— About this exercise —
According to the BrowserID primary support excerpt, which `Content-Type` should the declaration of support document be served with?

— Extract to read —
__________

2. **Authentication page**: A user must be able to interact with
their IdP at the time that they are signing into a website to prove
their identity to the IdP and establish a session.
3. **Provisioning page**: A webpage must be provided which is
capable of provisioning a user that is authenticated to the IdP with
a certificate.
The remainder of this document discusses these requirements.
## 3. Declaration of Support
In order to make it possible for the browser to determine if there is
primary support available for a given domain, there must be a well
known location where an expression of support is published. [RFC
5785][] proposes a convention for well-known resources, such as that
required by BrowserID, which is a `.well-known` directory under the
document root. Applying this convention, primaries must serve a JSON
document under `.well-known/browserid`.
[RFC 5785]: http://tools.ietf.org/html/rfc5785
This document should:
1. be served from `/.well-known/browserid`
2. be served with a `Content-Type` of `application/json`
3. be provided over SSL.
4. have cache headers inline with the desires of the primary
The top level keys present have the following contents and meaning:
* **public-key** is a public key that can be used to
verify that certificates issued by the primary are authentic.
* **authentication** is a path that serves web content that can be
rendered by the browser to allow the user to
authenticate to the IdP.
* **provisioning** is a path to content that is capable of
attaining a certificate given an established session with the
IdP.
### 3.1. Example
{
"public-key": { <public key as json object> },
"authentication": "/browserid/auth",
"provisioning": "/browserid/provision"
}
### 3.2. Delegation of Authority
In the event that a domain wishes to have primary support for email
addresses underneath it, but wishes for that support to be implemented
by a domain other than its own, it may explicity delegate
authentication and provisioning to another host. Delegation occurs
when an `authority` property is present in the declaration of support
which contains a domain name (in which case, all other properties
present are ignored).
An example declaration of supporty which delegates is thus:
{
"authority": "otherhost.tld"

__________

— Provided records —
O 1.752 2.158 10.73
Si 3.965 9.141 10.669
O 6.244 4.182 10.776
Si 6.028 0.403 11.367
O 9.479 0.333 11.515
O 9.668 5.995 11.471
Si 0.79 6.093 11.491
Si 8.397 6.979 11.506
O 1.301 4.576 11.683
Si 9.427 1.943 11.784
Si 1.573 3.033 12.075
Si 6.129 4.97 12.183
O 7.122 6.254 12.189
O 3.842 8.61 12.155
O 8.897 8.28 12.339
O 4.574 5.416 12.383
O 7.111 10.127 12.398
O 5.028 0.83 12.548
O 1.342 7.056 12.649
Si 8.723 9.867 12.601
O 8.088 2.179 12.658
O 0.174 2.446 12.7
O 2.769 3.097 13.153
O 6.548 4.067 13.466
Te 3.154 5.142 13.647
Sc 2.61 8.388 13.597
Si 7.504 2.863 13.989
O 9.182 10.283 14.071
Sc 5.613 10.369 14.168
O 3.554 6.921 14.589
O 3.978 9.471 14.72
O 6.456 1.854 14.838
O 8.669 3.396 14.939
O 4.295 4.477 14.957
O 1.01 8.569 15.15
O 6.411 8.768 15.632
Te 10.314 7.16 15.668
Sc 10.259 10.335 15.712
O 0.798 1.566 15.819
Hf 4.887 2.886 15.857
Sc 10.406 3.327 15.894
O 1.112 4.997 15.853
Sc 4.589 8.03 15.939
O 3.693 1.447 16.169
O 9.232 8.587 16.357
O 9.123 0.407 17.36
O 6.284 3.193 17.352
O 3.734 3.725 17.435
O 6.122 6.675 17.356
O 0.793 7.056 17.356
Hf 7.344 8.358 17.415
Hf 2.156 1.428 17.484
O 8.726 6.474 17.45
O 3.408 6.83 17.535
O 3.838 9.579 17.469
O 1.148 10.127 17.527
O 8.978 3.299 17.598
Hf 2.145 5.078 17.649
O 1.206 3.228 17.688
O 6.586 10.334 17.715
Sc 7.461 4.969 17.931
Hf 7.548 1.583 17.974
Hf 2.223 8.492 18.104
Hf 4.983 10.22 19.048
Hf 4.796 3.29 19.127
O 0.712 5.171 19.114
Hf 4.857 6.681 19.09
Hf 9.92 6.813 19.106
Hf 10.109 10.287 19.084
O 3.449 1.465 19.238
Hf 10.232 3.283 19.182
O 5.961 8.408 19.156
O 0.71 1.459 19.278
O 5.973 4.961 19.315
O 8.664 8.557 19.302
O 5.986 1.605 19.351
O 0.704 8.498 19.458
O 8.683 1.53 19.614
O 3.396 5.031 19.555
O 8.698 5.033 19.596
O 3.449 8.45 19.662
O 4.552 3.269 21.213
O 9.803 3.261 21.215
O 4.559 6.761 21.213
O 9.807 6.764 21.213
O 4.557 10.259 21.216
O 9.806 10.261 21.215
O 2.027 3.262 21.41
O 7.277 3.263 21.41
O 2.033 6.765 21.405
O 7.282 6.764 21.412
O 2.031 10.263 21.411
O 7.281 10.262 21.407
Hf 3.143 1.513 21.7
Hf 8.395 1.513 21.699
Hf 3.146 5.014 21.697
Hf 8.394 5.013 21.699
Hf 3.15 8.514 21.699
Hf 8.399 8.513 21.7
Hf 0.557 3.261 22.799
Hf 5.807 3.263 22.797
Hf 0.564 6.763 22.794
Hf 5.811 6.763 22.799
Hf 0.561 10.261 22.799
Hf 5.814 10.261 22.797
O 1.707 1.512 23.226
O 4.517 1.518 23.168
O 6.957 1.511 23.222
O 9.766 1.514 23.172
O 1.708 5.013 23.22
O 4.514 5.016 23.174
O 6.956 5.012 23.223
O 9.767 5.016 23.17
O 1.714 8.511 23.222
O 4.523 8.512 23.173
O 6.964 8.514 23.224
O 9.773 8.514 23.173

A slab (Hf24O109Sc6Si24Te2), relaxed in r2SCAN:
165
Lattice="10.5 0 0 0 10.5 0 0 0 29" pbc="T T F"
O 8.064 9.692 5.225
O 6.904 7.275 5.467
O 8.141 2.042 5.666
O 1.685 6.778 5.736
O 9.667 7.594 5.741
O 1.143 9.414 5.73
O 4.306 6.373 5.863
Si 8.178 8.204 5.931
O 1.596 1.596 6.044
O 2.412 4.269 6.104
Si 8.206 0.493 6.22
Si 0.683 7.931 6.264
O 10.346 3.455 6.419
Si 2.838 5.842 6.39
Si 5.647 7.048 6.519
Si 0.858 0.258 6.612
O 9.749 0.4 6.734
Si 1.409 3.101 6.677
Si 8.802 3.103 6.743
O 8.108 4.556 6.918
O 5.395 8.51 7.248
O 6.993 0.261 7.315
O 7.948 8.412 7.551
O 6.148 6.028 7.667
O 0.767 7.976 7.894
O 2.857 6.079 7.984
Si 6.639 9.309 7.983
O 8.52 2.298 8.14
O 1.36 10.481 8.135
Si 7.375 5.182 8.235
O 1.627 2.932 8.264
Si 0.899 9.18 8.985
O 6.852 3.969 9.169
O 8.205 6.152 9.257
O 3.787 1.623 9.529
Si 7.783 2.679 9.542
Si 2.752 2.861 9.484
O 3.704 4.196 9.469
Si 3.28 5.773 9.496
O 6.167 9.188 9.536
O 4.303 7.039 9.608
O 10.072 9.507 9.823
O 2.121 8.939 10.06
O 6.86 1.583 10.252
Si 5.335 7.972 10.345
O 8.992 3.26 10.49
Sc 5.083 0.853 10.735
O 2.29 5.878 10.737
O 1.844 2.839 10.847
Si 7.846 6.633 10.772
O 6.257 6.851 11.044
O 8.236 8.165 11.073
Si 9.744 8.669 11.172
O 0.114 7.355 11.262
O 4.504 9.055 11.275
Si 2.859 9.293 11.439
O 8.457 5.564 11.811
O 2.795 0.297 11.927
Si 9.026 4.044 11.9
Si 1.172 2.868 12.285
O 0.156 4.214 12.319
Sc 1.255 6.212 12.297
O 9.837 9.648 12.448
O 0.203 1.603 12.593
O 5.067 1.624 12.604
O 2.361 8.219 12.597
O 8.194 3.251 12.981
O 5.204 4.71 13.229
Sc 6.269 3.088 13.26
Si 10.379 0.275 13.416
O 2.207 2.929 13.53
Sc 3.457 1.124 13.689
O 2.799 5.814 13.811
O 6.769 9.373 13.826
O 5.127 7.243 13.923
Si 4.408 5.78 14.084
O 0.39 7.378 14.079
O 4.071 9.726 14.249
O 1.207 10.226 14.245
Si 5.34 8.784 14.41
O 9.232 0.621 14.539
Te 1.862 8.358 14.479
O 6.571 2.523 15.155
Sc 2.563 4.052 15.338
Te 7.68 10.334 15.338
O 3.65 2.02 15.545
O 7.49 5.063 15.645
O 4.378 5.278 15.668
O 8.595 8.732 15.79
O 0.953 4.959 15.968
Sc 7.313 7.002 15.966
O 5.723 8.579 15.995
Si 7.147 3.588 16.19
O 8.374 3.05 17.151
Hf 4.306 1.712 17.372
O 5.966 3.628 17.412
O 3.286 3.698 17.439
O 8.771 6.866 17.402
O 3.303 10.379 17.387
O 8.515 0.111 17.514
Hf 10.274 5.366 17.496
O 0.739 7.248 17.519
O 0.51 0.018 17.573
O 5.796 0.237 17.566
O 6.179 6.762 17.608
O 3.57 7.13 17.586
O 0.442 3.367 17.81
Hf 4.558 5.345 17.806
Hf 9.779 8.778 17.803
Hf 4.617 8.892 17.849
Hf 9.823 1.693 18.023
O 3.077 1.773 19.035
Hf 1.962 10.497 19.042
Hf 7.119 0.084 19.089
Hf 7.21 3.431 19.145
Hf 2.007 3.554 19.09
O 8.489 5.031 19.069
Hf 7.454 6.761 19.142
Hf 2.07 7.102 19.08
O 8.335 8.681 19.173
O 3.171 5.313 19.324
O 0.677 5.377 19.379
O 3.136 8.84 19.374
O 5.875 1.832 19.546
O 8.43 1.78 19.453
O 5.9 5.193 19.548
O 0.56 8.795 19.523
O 5.828 8.865 19.478
O 0.624 1.666 19.604
O 1.755 0.02 21.197
O 7.005 0.026 21.204
O 1.755 3.527 21.198
O 7.011 3.523 21.206
O 1.76 7.022 21.197
O 7.011 7.017 21.202
O 4.479 0.025 21.399
O 9.725 0.023 21.389
O 4.481 3.523 21.391
O 9.731 3.527 21.402
O 4.483 7.023 21.399
O 9.732 7.026 21.394
Hf 0.341 1.773 21.677
Hf 5.596 1.775 21.689
Hf 0.346 5.277 21.683
Hf 5.598 5.272 21.685
Hf 0.345 8.776 21.679
Hf 5.593 8.774 21.686
Hf 3.005 0.023 22.784
Hf 8.259 0.022 22.786
Hf 3.008 3.522 22.782
Hf 8.259 3.524 22.792
Hf 3.007 7.022 22.785
Hf 8.261 7.023 22.787
O 1.708 1.773 23.15
O 4.15 1.777 23.21
O 6.961 1.777 23.165
O 9.403 1.768 23.206
O 1.71 5.278 23.16
O 4.152 5.268 23.205
O 6.962 5.273 23.164
O 9.405 5.278 23.21
O 1.712 8.775 23.154
O 4.153 8.772 23.21
O 6.964 8.772 23.156
O 9.406 8.775 23.207

A slab (Hf24O109Sc6Si24Te2), relaxed in r2SCAN:
165
Lattice="10.5 0 0 0 10.5 0 0 0 29" pbc="T T F"
O 3.106 8.949 5.122
O 0.48 10.253 5.152
O 5.95 8.423 5.274
O 4.925 0.256 5.603
O 8.492 9.428 5.71
Si 4.584 9.181 5.8
Si 1.683 9.349 5.846
O 8.967 1.576 5.852
O 7.892 6.78 5.949
Si 9.61 0.079 6.03
Si 7.364 8.308 6.118
O 0.907 7.991 6.239
O 6.48 2.259 6.366
O 8.209 4.13 6.542
O 10.202 5.732 6.661
Si 5.309 1.259 6.807
Si 8.014 2.541 6.774
Si 8.597 5.654 6.893
O 3.987 2.076 7.176
O 2.145 10.183 7.157
Si 0.682 6.831 7.317
O 4.511 8.769 7.394
O 10.131 0.107 7.587
O 2.105 6.207 7.689
O 7.072 8.589 7.701
O 5.833 0.377 8.07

__________

— Your solution —
`application/json`